16. The mahazar would further establish that the bus went further 50 metres and 70 cms. before it came to a halt. That shows that the bus was coming with high speed and there were no tyre marks on the road. That shows the driver did not care to apply brakes and it also establishes that the accident took place on account of rashness and gross negligence on the part of the driver of the bus.

17. Hence, we have no hesitation to hold that the bus was driven in a rash and negligent manner which resulted in the accident and, accordingly, we set aside the finding of the Tribunal to the contrary.

18. That leads us to the question of quantum of compensation to which the parents of the girl are entitled. Normally, in the case of death of a child, compensation is awarded under the head 'loss to the estate of the deceased'. The girl had prospects of happy future, which was cut-short by the accident.
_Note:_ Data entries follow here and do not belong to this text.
r2SCAN predicts that a (100)-oriented surface of CsRbOsO4 (I-4, tetragonal) (13.2 Å thick layer) has an E_vac − E_CBM of 3.32 eV.

PBEsol predicts that a (100)-oriented surface of CsGaSe2 (C2/c, monoclinic) (10.5 Å thick layer) has an E_vac − E_CBM of 2.76 eV.

r2SCAN gives a (100)-oriented surface of Cu2GeSe2Te (Imm2, orthorhombic) (8.1 Å thick layer) an E_vac − E_CBM of 4.88 eV.

HSE06 predicts that a (11-20)-oriented surface of Pb3Sn2STe4 (R3m, rhombohedral) (4.4 Å thick layer) has an E_vac − E_CBM of 3.36 eV.

HSE06 predicts that a (001)-oriented surface of LuNbO4 (C2/m, monoclinic) (13.5 Å thick layer) has an E_vac − E_CBM of 3.62 eV.

HSE06 predicts that a (11-20)-oriented surface of RbMnVCl6 (P312, trigonal) (12.6 Å thick layer) has an E_vac − E_CBM of 4.94 eV.

TASK gives a freestanding sheet of WSTe (Imm2, orthorhombic) (number of layers: 2) an E_vac − E_CBM of 3.43 eV.

PBEsol gives a (010)-oriented surface of YS2 (C2/m, monoclinic) (8.5 Å thick layer) an E_vac − E_CBM of 3.28 eV.

rev-vdW-DF2 gives a freestanding sheet of α-SnO (P4/nmm, tetragonal) (number of layers: 3) an E_vac − E_CBM of 3.82 eV. Experiment gives SnO (P4/nmm) an electron affinity of 3.8 eV (printed film about 4 nm thick, UPS).

HLE16 predicts that a (010)-oriented surface of SrCa4O5 (C2/m, monoclinic) (3.4 Å thick layer) has an E_vac − E_CBM of 1.34 eV.

HSE06 gives vanadium substituting for Mo in a sheet of Cu2MoSe4 (1-in-4 replacement) an E_vac − E_CBM of 5.74 eV.

PBEsol predicts that a film, in (110) orientation, of Cs2NaScH6 (roughly 9 angstroms thick) has an E_vac − E_CBM of 2.48 eV.

LAK gives a (100)-oriented surface of Sr2AlGeAs (P21/m, monoclinic) (14.6 Å thick layer) an E_vac − E_CBM of 2.94 eV.

rVV10 predicts that a freestanding sheet of Hf3TiS8 (R-3m, rhombohedral) (number of layers: 3) has an E_vac − E_CBM of 5.74 eV.

HSE06 gives a (010)-oriented surface of M-type GdTaO4 (11.0 Å thick layer) an E_vac − E_CBM of 2.70 eV.

r2SCAN gives a (010)-oriented surface of Ga3AlAs2Sb2 (Cm, monoclinic) (10.5 Å thick layer) an E_vac − E_CBM of 4.15 eV.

First-principles data

## MnFe3In4 (P4/mmm)
optPBE-vdW results
enthalpy of formation: 0.33 eV per atom

## TaCoNiAl (F-43m)
EAM (force field) results
remark: without LO-TO splitting
maximum zone-center phonon frequency (no LO-TO splitting): 275 1/cm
Calculated properties

Sc<sub>3</sub>CuAl<sub>3</sub>Si<sub>2</sub> (P-62m) by r2SCAN -> ΔE<sub>f</sub> -0.66 eV per atom
Y<sub>5</sub>CSe<sub>4</sub> (I4/m) by rev-vdW-DF2 -> ΔE<sub>f</sub> -1.64 eV per atom
ordered Mg<sub>0.5</sub>Cd<sub>0.5</sub>Te (P-4m2) by r²SCAN+rVV10 -> ΔE<sub>f</sub> -0.77 eV per atom
La7Ni16 (I-42m) by r2SCAN -> ΔE<sub>f</sub> -0.28 eV per atom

First-principles data

## Cu(acac)2 adsorbed on Al-terminated θ-CuAl2(001) precovered with 1.6 CH3CH(CH2)CH3 per nm², 1.83 nm² cell, acac: acetylacetonate
optB88-vdW//rev-vdW-DF2 results
remark: the same calculation in rev-vdW-DF2 missed its lab check on clean surfaces; a bond is so stretched that an adsorbate may be little more than its pieces; the layer rearranges into a lower form than its reference; a pose with a barely broken bond is lower; an adsorbed state may be short-lived; it may split as it lands; it binds differently on the clean surface
change in adsorption energy from the clean surface (positive if weaker): -0.04 eV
DFT results

| Formula | Symmetry | Case | Theory | Remark | Result | measured |
|---|---|---|---|---|---|---|
| chalcopyrite CdSnP2 | I-42d | N substituting for P, 1 in 16 | HSE06 hybrid DFT | - | calculated largest eigenvalue gap in the neighborhood of the Fermi level 0.898 eV; calculated E_LUMO − E_HOMO 0.898 eV | undoped CdSnP2 (chalcopyrite, I-42d): band gap = 1.17 eV |
| Al7 As1 Ga1 P7 | Cm | neutral H interstitial defect, 32-atom host supercell | r2SCAN meta-GGA | - | calculated largest eigenvalue gap in the neighborhood of the Fermi level 1.119 eV; calculated E_LUMO − E_HOMO 0.000 eV | - |
| Cd₂Mn₃O₈ (cadmium manganese oxide) | C2/m | S replacing O (site 1 of 3), 1 out of 16 | DD-r2SCANH | not the ground state | calculated largest eigenvalue gap in the neighborhood of the Fermi level 2.587 eV; calculated E_LUMO − E_HOMO 2.587 eV; total magnetization of the cell 18 μ_B; maximum site-projected spin moment 3.057 μ_B | - |
| KGaCr₂O₈ (potassium gallium chromium oxide) | C2/m | neutral vacant O site (site 1 of 3), 36-atom host supercell | GW (G₀W₀@r2SCAN) | doubtful | calculated largest eigenvalue gap in the neighborhood of the Fermi level 2.293 eV | - |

Compound  Space group  Case  Theory  Remark  Result
Ca3MoO6  R-3  (11-20) facet  band alignment (HSE06, as a correction to r²SCAN+rVV10)  from the mean of two faces 0.7 eV apart; about 0.6 eV less on a face of like energy  HSE06 limiting barrier height for carriers from GaAs 0.89 eV; HSE06 hole injection barrier from GaAs at the lowest-energy surface 0.89 eV
PbSe  Cmcm  (010) facet  band alignment (HSE06, as a correction to r²SCAN+rVV10)  the crystal distorts in a learned potential  HSE06 limiting barrier height for carriers from GaAs -0.68 eV; HSE06 hole injection barrier from GaAs at the lowest-energy surface -0.68 eV; ΔE_c relative to GaAs (HSE06, most stable surface) 0.42 eV
DyAg3Te3  R-3  (10-11) facet  band alignment (HSE06, as a correction to r²SCAN+rVV10)  a learned potential puts a cut that couldn't be used 0.06 J/m² lower; 4f levels left out  HSE06 limiting barrier height for carriers from GaAs -0.07 eV; HSE06 hole injection barrier from GaAs at the lowest-energy surface -0.07 eV; ΔE_c relative to GaAs (HSE06, most stable surface) 0.36 eV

Within PBEsol, monoclinic H4MnO2Cl2 (space group C2/m, No. 12) (+3% strain along the [001] axis, no transverse cell relaxation) (remark: not the ground state; doubtful) is found to have a reciprocal of the direction-averaged inverse hole effective mass of 1.888 m₀.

DFT results

Task: estimate the r2SCAN result for ZnSr$_2$SiS$_5$ in P2$_1$/c.
Answer: decomposition energy (negative if stable) 43 meV/atom

Q: What does r2SCAN+rVV10 give for molybdenum triselenide in P1?
A: The decomposition energy (negative if stable) is 16 meV/atom and the cohesion energy is 4.08 eV atom⁻¹.

Task: estimate the r2SCAN+rVV10 result for AlTi$_3$P$_4$ in Pm.
Answer: decomposition energy (negative if stable) 81 meV/atom, cohesion energy 5.19 eV atom⁻¹ and density of states at the Fermi energy 0.34 per eV per atom

Task: estimate the r2SCAN+U result for Mo$_{11}$MnBa$_6$Cs$_{12}$O$_{48}$ in P1.
Answer: decomposition energy (negative if stable) 11 meV/atom

Task: estimate the r2SCAN result for Al$_2$GaCo$_2$Mn$_2$SrAs in P4mm.
Answer: decomposition energy (negative if stable) 194 meV/atom

Task: estimate the r2SCAN result for AgCu$_2$Mg in P3.
Answer: decomposition energy (negative if stable) 19 meV/atom

Q: What does r2SCAN give for Cr$_4$NbC$_2$N in R$\bar{3}$m?
A: The decomposition energy (negative if stable) is 116 meV/atom and the density of states at the Fermi energy is 0.36 per eV per atom.

Task: estimate the r2SCAN+rVV10 result for Mn$_2$Y$_2$Te$_5$ in Cm.
Answer: decomposition energy (negative if stable) 23 meV/atom

Q: What does r2SCAN give for Ta$_3$N$_4$ in Pnma?
A: The decomposition energy (negative if stable) is -8 meV/atom and the density of states at the Fermi energy is 0.22 per eV per atom.

Q: What does r2SCAN give for GaCr$_3$ in Pm$\bar{3}$n?
A: The decomposition energy (negative if stable) is 66 meV/atom.

Task: estimate the r2SCAN result for GeNbO in P-421m.
Answer: decomposition energy (negative if stable) 104 meV/atom, cohesion energy 5.84 eV atom⁻¹ and density of states at the Fermi energy 0.24 per eV per atom

Q: What does r2SCAN give for beryllium silicon nitride in Pmc2$_1$?
A: The decomposition energy (negative if stable) is -139 meV/atom.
gaseous CH3CH2CHCH2CH3; ωB97M-V//ωB97X-D3(BJ) (remark: not checked against measurements); IE_ad 7.00 eV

hexagonal V2CS (space group No. 194) was studied in PBEsol, where its lowest optical phonon at the zone centre (negative if imaginary) equals 126.2 cm⁻¹.

Within rev-vdW-DF2, SnZnGe2O6 (space group R3) is found to have a volume of 13.8 Å³/atom.

monoclinic ZrS3 (space group No. 11) was studied in HSE06+D3, where its theoretical band gap equals 1.98 eV. When ZrS3 (P21/m) is measured, the optical gap is 2.08 eV (ZrSe3 type, single crystal, indirect exciton gap, E perpendicular to b, optical absorption).

trigonal ZnCd3S3Te (space group No. 156) was studied in SG4, where its volume equals 25.5 Å³/atom.

FeBiO4 (space group I41md) was studied in HSE06 (remark: doubtful: a missing or small moment may come from starting with too little spin, or none), where its largest spin moment on one atom equals 2.903 μB.

Within r²SCAN+rVV10, trigonal Al3Co2 (space group No. 164) is found to have a density of states within about 0.2 eV of the Fermi level of 0.759 states/eV per atom.

tetragonal PtCo6Rh (space group No. 123) (ε_biax = -3% in the (100) plane) was studied in MACE-MPA-0 (machine-learned potential), where its volume equals 11.8 Å³/atom.

Within SevenNet-l3i5 (machine-learned potential), Cu3SbS4 (space group P-43m) (P-42m order) (remark: doubtful: a label or description may not fit the structure that was computed) is found to have an energy relative to the P-43m order of 0.000 meV/atom.

Within PBEsol, rhombohedral ZrZnO3 (space group No. 161) is found to have a shear modulus (Hill average) of 68.85 GPa, a Young's modulus (Hill average) of 182.4 GPa, an elastic constant C11 of 288.5 GPa, an elastic constant C12 of 150.7 GPa and an elastic constant C13 of 118.7 GPa.

Within rev-vdW-DF2, cubic BiCu3Se4 (space group No. 215) (lattice parameters set to Cu3BiS4 values) is found to have a density of states within about 0.2 eV of the Fermi level of 0.402 states/eV per atom.

trigonal HgSe (space group No. 154) (+2.4% strain along [1-100], no Poisson relaxation) was studied in HSE06 (remark: doubtful: two programs disagree under PBEsol), where its electron effective mass equals 0.52 m_e. As measured, unstrained HgSe (zinc blende, F-43m) has an electron mass of 0.03 m_e.

Within r2SCAN, Ca4CoNi3Ga8 (space group Cm) is found to have a mean distance from the Ca site to its first shell of neighbours of 3.230 Å.

Within PET-OMAD-S+D3(BJ) (machine-learned potential), trigonal PbCa2Cl6 (space group No. 162) (ε_biax = -0.75% in the (0001) plane) is found to have an energy relative to the unstrained cell of 0.436 meV/atom and a mean in-plane stress, positive in tension of -0.345 GPa.

orthorhombic Al2NAs (space group No. 51) was studied in HSE06+D3, where its theoretical smallest direct gap equals 0.714 eV.

Within PBEsol+DMFT, hexagonal VWCd2N4 (space group No. 187) is found to have a largest lasting moment of a d shell in the paramagnet of 0.559 μB, a largest instantaneous moment of a d shell of 1.701 μB and a mass enhancement of the quasiparticles of 1.718.

orthorhombic ZrCu3NaSe2S2 (space group No. 35) was studied in r2SCAN, where its electron effective mass equals 0.34 m_e.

Computed values

According to GGA-PBE, cubic CdS (F-43m, #216) (at 2 GPa) has a m_h* (harmonic average over directions) of 0.289 m0, a G_Hill of 16.14 GPa, an aggregate Young's modulus Y (VRH) of 44.57 GPa, a C11 of 73.97 GPa and a C12 of 56.63 GPa. Experiment gives CdS (hexagonal, P63mc) at ambient pressure a shear modulus of 15 GPa (293 K, polycrystal average from single-crystal data) and a Young's modulus of 42 GPa (293 K, polycrystal average from single-crystal data). Experiment gives CdS (phase not stated) at ambient pressure a hole mass of 0.8 m_e (weighted average).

DFT results

CuAs2O6 (P-1), -2.4% [010] uniaxial strain; HSE06+D3; volume: 14.0 Å³/atom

DFT results

1. low-density amorphous structure of InGaZnO4 at 5.24 grams per cubic centimetre, O atom (bonded to 1 In and 2 Ga; 3.00 Å from the defect) at an O vacancy holding one H (charge -1; as H on metal; the missing O was bonded to 2 Ga and 1 Zn; nearest metals Ga at 1.4 Å, Ga at 1.4 Å, Zn at 1.9 Å, Ga at 3.8 Å and In at 3.8 Å): DFT-r2SCAN (remark: such values missed their lab check; a learned potential made the glass; metals trap two of the electrons, and in HSE06 such forms are almost never as stable as charge +1) C_Q (e²qQ/h) of ¹⁷O 4.16 MHz, electric field gradient asymmetry parameter 0.38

DFT results

## c-BP
DFT (PBEsol) results
remark: doubtful: it includes the strain energy of another functional's geometry
ΔH_f: -0.44 eV per atom
lab value: formation enthalpy = -115.5 kJ/mol, or -0.5985 eV/atom (cubic, 298 K)

## Ga₂Al₃As₂Sb₂P (Cm)
rSCAN results
remark: doubtful: it includes the strain energy of another functional's geometry
ΔH_f: -0.42 eV per atom

## Cu2InAlO4 (P2/m)
r2SCAN+D3(BJ) results
remark: doubtful: it includes the strain energy of another functional's geometry
ΔH_f: -1.78 eV per atom

## Al₄SiO₈ (C2/m)
RPBE results
remark: doubtful: it includes the strain energy of another functional's geometry
ΔH_f: -2.69 eV per atom

## ZrSnO₄ (I4₁/amd)
DFT (PBE) results
ΔH_f: -2.25 eV per atom

## BaSrBi (I4/mmm)
PET-MAD-S 1.6 (machine-learned potential) results
ΔH_f: -0.95 eV per atom

## In₂Al₂As₃Sb (Pmm2)
r2SCAN meta-GGA results
ΔH_f: -0.41 eV per atom

## Ga₂TeSe (P3̄m1), nanosheet, 1 layer
PET-OMAD-S+D3(BJ) (machine-learned potential) results
ΔH_f: -0.26 eV per atom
Calculated properties

We ran SevenNet-l3i5 (machine-learned potential) on Al4CoIr2Ni (I4mm, no. 107) (remark: doubtful: it relaxed to a cell whose proportions differ from the given one's by over 8%) and found that its volume is 13 Å^3/atom.

When wurtzite GaAs (P63mc) is calculated with MACE-MPA-0 (machine-learned potential), the volume is 24 Å^3/atom. When GaAs (F-43m) is measured, the volume is 22.59 Å³/atom (diffraction).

Simulation summary

Te<sub>2</sub>As<sub>2</sub>Se, scandium-for-tellurium substitution (ScTe) in a sheet, 1 in every 24 substituted
functional: HSE06 hybrid DFT
remark: doubtful: the cells may differ in a second way, such as a distortion that only some of them made, so their differences needn't come from the stated change
theoretical largest gap near E<sub>F</sub>: 0.962 eV

Mn2Co4Ga2C, (101) film, about 8 Å thick (on the ordered crystal's own axes), with Ni for the outermost Co
functional: HSE06 hybrid DFT
remark: doubtful
WF: 4.8 eV

M-YNbO4, Mn substituting for Y, 1 in 4
functional: DFT (PBEsol)
substitution energy: 7.1 eV

Hf<sub>2</sub>N<sub>2</sub>O (100) surface (space group No. 12), 4.4-Å-thick slab
functional: DFT (PBEsol)
theoretical minimum direct band gap: 2.088 eV

Cd2GeSiP4 (space group I-4)
functional: evGW0@r2SCAN
theoretical energy band gap: 2.1 eV

Cs<sub>3</sub>K<sub>2</sub>NaAs<sub>2</sub> (cesium potassium sodium arsenide) (space group No. 12)
functional: SevenNet-l3i5 (machine-learned potential)
bulk modulus: 16 GPa

Cs<sub>2</sub>MgCl<sub>4</sub> (cesium magnesium chloride) (space group No. 139)
functional: PET-MAD-S 1.6 (machine-learned potential)
cell volume per atom: 31 Å^3/atom
measured: Cs2MgCl4 (Pnma): volume 34.72 Å³/atom (diffraction)

Ti<sub>2</sub>InN (titanium indium nitride) (space group No. 160), (11-20) slab, 4.6-Å-thick slab
functional: DFT-LDA
remark: doubtful: it includes the strain energy of another functional's geometry
surface energy: 2.1 J m-2

Mo<sub>3</sub>Al<sub>2</sub>C (molybdenum aluminum carbide) (space group No. 213), (001) slab, 5.1-Å-thick slab
functional: r2SCAN meta-GGA
WF: 4.2 eV

CsIBr<sub>2</sub> (space group No. 166)
functional: rev-vdW-DF2
hole effective mass m<sub>h</sub>* harmonically averaged over directions: 1.554 m0

Ag<sub>4</sub>GeSb<sub>3</sub>Te<sub>8</sub> (space group No. 166), neutral silver vacancy (VAg) (site 1 of 2), relative to the pure elements, supercell of 32 atoms
functional: PET-OMat-S (machine-learned potential)
defect formation enthalpy ΔH<sub>f</sub>: 0.1 eV

BaSrCu6O8 (space group Immm)
functional: MACE-MPA-0 (machine-learned potential)
S-wave velocity of the polycrystalline material: 2.664 km s⁻¹
Debye temperature (elastic): 360.4 K

Cu<sub>3</sub>BiSe<sub>4</sub> (copper bismuth selenide) (space group No. 121), tin-for-bismuth substitution (SnBi), 1 in every 4 substituted
functional: DFT (PBEsol)
substitution energy: -0.8 eV

zircon (ZrSiO<sub>4</sub>), gallium-for-zirconium substitution (GaZr), 1 in every 6 substituted
functional: BEEF-vdW
substitution energy: 8.8 eV

Y2ScRh3, (010) film, about 14 Å thick ({110} on the underlying cubic axes), with Co for the outermost Rh
functional: HSE06 hybrid DFT
remark: doubtful
DOS within ~0.2 eV of E<sub>F</sub>: 0.531 states/eV per atom

Ag<sub>3</sub>Al<sub>7</sub> intermetallic (space group No. 12), (110) slab, 11.5-Å-thick slab
functional: r2SCAN meta-GGA
WF: 4.1 eV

First-principles data

| crystal | symmetry | system | functional | result | lab value |
|---|---|---|---|---|---|
| Pd2AuIn | P4/mmm, no. 123 | - | DFT (r2SCAN) | elastic constant C13 131.6 GPa; elastic constant C33 205.9 GPa; elastic constant C44 75.99 GPa; ν_H 0.337; polycrystalline longitudinal elastic wave velocity v_l 4.198 km s⁻¹; aggregate shear-wave velocity V_S 2.082 km s⁻¹ | - |
| MgLi2SiS4 | I-42m, no. 121 | - | DFT-PBEsol | elastic constant C13 35.14 GPa; elastic constant C33 53.65 GPa; elastic constant C44 22.21 GPa; ν_H 0.322; polycrystalline longitudinal elastic wave velocity v_l 5.875 km s⁻¹; aggregate shear-wave velocity V_S 3.011 km s⁻¹ | - |
| Rb2KCu3P2 | R-3m | - | DFT-PBEsol | elastic constant C13 21.35 GPa; elastic constant C33 54.09 GPa; elastic constant C44 11.40 GPa; 50th-percentile optical transition energy 3.481 eV; ν_H 0.347; polycrystalline longitudinal elastic wave velocity v_l 3.187 km s⁻¹ | - |
| KScTe2 | R-3m | - | AM05 | elastic constant C13 18.16 GPa; elastic constant C33 53.20 GPa; elastic constant C44 19.38 GPa; ν_H 0.246; polycrystalline longitudinal elastic wave velocity v_l 3.549 km s⁻¹; aggregate shear-wave velocity V_S 2.060 km s⁻¹ | - |
| CaH2Te2 | P-3m1, no. 164 | - | r2SCAN+rVV10 | elastic constant C13 7.48 GPa; elastic constant C33 17.38 GPa; elastic constant C44 9.46 GPa; ν_H 0.325 | - |
| CsNaZn2P2 | P4mm | - | DFT-PBEsol | elastic constant C13 11.89 GPa; elastic constant C33 29.61 GPa; elastic constant C44 4.61 GPa; ν_H 0.296 | - |
| CuAlS2 | P42/m, no. 84 | at the lattice parameters of CuAlSe2 | DFT (r2SCAN) | elastic constant C13 0.03 GPa; elastic constant C33 64.39 GPa; elastic constant C44 3.83 GPa; ν_H 0.152; polycrystalline longitudinal elastic wave velocity v_l 2.562 km s⁻¹; aggregate shear-wave velocity V_S 1.642 km s⁻¹ | - |
| CuFePb | P4/nmm, no. 129 | - | rVV10 | elastic constant C13 52.35 GPa; elastic constant C33 69.31 GPa; elastic constant C44 37.69 GPa; largest local spin magnetic moment μ_spin 2.519 Bohr magnetons; local orbital moment on the most magnetic species 0.065 Bohr magnetons; ν_H 0.325 | - |
| Sr2Ag2CoO2Se2 | I4/mmm, no. 139 | - | DFT (r2SCAN) | elastic constant C13 45.64 GPa; elastic constant C33 88.43 GPa; elastic constant C44 34.33 GPa; largest local spin magnetic moment μ_spin 2.396 Bohr magnetons; ν_H 0.277; polycrystalline longitudinal elastic wave velocity v_l 4.410 km s⁻¹ | ordered moment = 3.7 μB (for Co, 5 K, powder neutron diffraction) |
| Ta2W2Co | I4/mmm | on the lattice of Ta2W2Ru | DFT-PBEsol | elastic constant C13 151.8 GPa; elastic constant C33 286.9 GPa; elastic constant C44 89.04 GPa; largest local spin magnetic moment μ_spin 1.311 Bohr magnetons; ν_H 0.326; polycrystalline longitudinal elastic wave velocity v_l 4.483 km s⁻¹ | - |
| TaPd | P4/nmm, no. 129 | - | DFT (r2SCAN) | elastic constant C13 173.0 GPa; elastic constant C33 294.1 GPa; elastic constant C44 118.6 GPa; ν_H 0.352 | - |
| Ba2BiH | P4/nmm | - | vdW-DF3-opt2 | elastic constant C13 11.63 GPa; elastic constant C33 77.81 GPa; elastic constant C44 14.83 GPa; ν_H 0.227; polycrystalline longitudinal elastic wave velocity v_l 3.057 km s⁻¹; aggregate shear-wave velocity V_S 1.817 km s⁻¹ | - |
{"formula": "orthorhombic FeO4V", "sg": "Cmcm", "case": "+1.5% shear strain between [001] and [010]", "xc": "PET-OMat-S (machine-learned potential)", "remark": "not the ground state", "strain-induced change in total energy [meV/atom]": 0.479, "shear stress σ_s [GPa]": 0.824}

Calculated properties

| crystal | symmetry | case | method | remark | surface energy σ [J/m²] |
|---|---|---|---|---|---|
| ZrSi2-type HfGe2 | - | (001) facet, 7.5 Å slab | MACE-MPA-0 (machine-learned potential) | - | 1.37 |
| half-Heusler BiCoZr | - | (110) facet, 6.6 Å slab | SCAN | doubtful: it includes the strain energy of another functional's geometry | 1.70 |
| Be3MgO4 | Cm | (010) facet, 4.3 Å slab | PBEsol+D3(BJ) | doubtful: it includes the strain energy of another functional's geometry | 1.88 |
| ScYN2 | P4/mmm | (110) facet, 14.2 Å slab | PBE | - | 0.90 |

Her father has deposed that she was a brilliant girl and that she was learning dancing also. She was aged about 91/2 years She has thus crossed the uncertainties of childhood. In the circumstance, therefore, we are inclined to award Rs. 12,400/- as compensation for the death of the girl, to her parents.

19. In the result, the appeal is allowed. The judgment and award of the Tribunal are set aside. The petition of the claimants is allowed. They are granted compensation of Rs. 12,400/- from respondents. Since the K.S.R.T.C has paid Rs. 400/- ex-gratia, the respondents are directed to pay Rs. 12,000/-' with interest thereon at 6% per annum from the date of the proceeding till realisation and costs of the proceeding throughout. We further direct that 2nd respondent General Manager, K.S.R.T.C. shall pay the compensation awarded with costs and interest from out of the self insurance Fund.